The social housing sector may have become increasingly competitive, but Mears is coping well, with steady earnings and dividend growth still on the cards
November 23, 2012

What's new:

■ The purchase of Morrison Facilities Services

■ Trading and order book strong

■ Care division making progress

IC TIP: Buy at 304p

 

Mears (MER) is busy getting on with winning business in what has become an increasingly difficult social housing maintenance market, since the £22bn government-sponsored Decent Homes Programme came to an end. Profit margins have always been tight in this sector, but they are getting tighter and some competitors have been cutting a few too many corners. Accordingly, Mears has benefited by winning some big contracts - with Southwark Council and Notting Hill Housing Trust - due to the early termination of existing contracts.

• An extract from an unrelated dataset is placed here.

Calculated properties

At the SG4 level, NiCd8 [No. 139] shows a computed band gap of 0.00 eV.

Indeed, such tough conditions led Morrison Facilities Services to suffer a sharp deterioration in trading - Mears is now buying that struggling rival for £24m. And Mears' trading update this month revealed a robust trading picture in its social housing business - that unit has secured new contracts worth £107m, taking the order intake for the year to £142m. The social care business is also expanding, helped by its new partnership model with local councils - it recently won a contract with Cambridgeshire County Council. Divisional order intake for the current year now stands at £58m, with a contract win rate of 60 per cent. Overall, the group now has a £2.6bn order book with secured revenues that represent 99 per cent of 2012's current consensus forecast revenues, and 86 per cent for 2013.

 

N+1 Singer says...

Buy. The performance of the domiciliary care division is encouraging and the social housing side is performing well - a heavy period of mobilisation appears to have been dealt with successfully, which should underpin a second-half margin improvement. A sizeable competitor, Morrison, has been acquired, too and - while currently lossmaking - we back management's ability to turn it round. That deal has the potential, therefore, to deliver significant medium-term earnings growth. We downgrade current-year forecasts for adjusted pre-tax profits to £31.3m, giving 25.8p, but upgrade 2013's forecasts by 4 per cent to £36.7m and 29.6p, respectively. Our price target stands at 390p.

 

Espirito Santo says...

Neutral. We view the Morrison acquisition as a positive step forward in social housing, both increasing scale and removing a potentially disruptive competitor. Indeed, the acquisition represents another sensible opportunistic purchase on the part of Mears. Certainly, Mears' valuation on conventional metrics remains unchallenging. But lower free cash generation relative to peers, together with continued slow delivery in domiciliary care, still limits our current enthusiasm for the shares. We maintain a neutral rating, but increase our cash-derived fair value from 260p to 285p. Expect EPS for 2012 of 26.9p (from 26 in 2011) and a 7.7p dividend.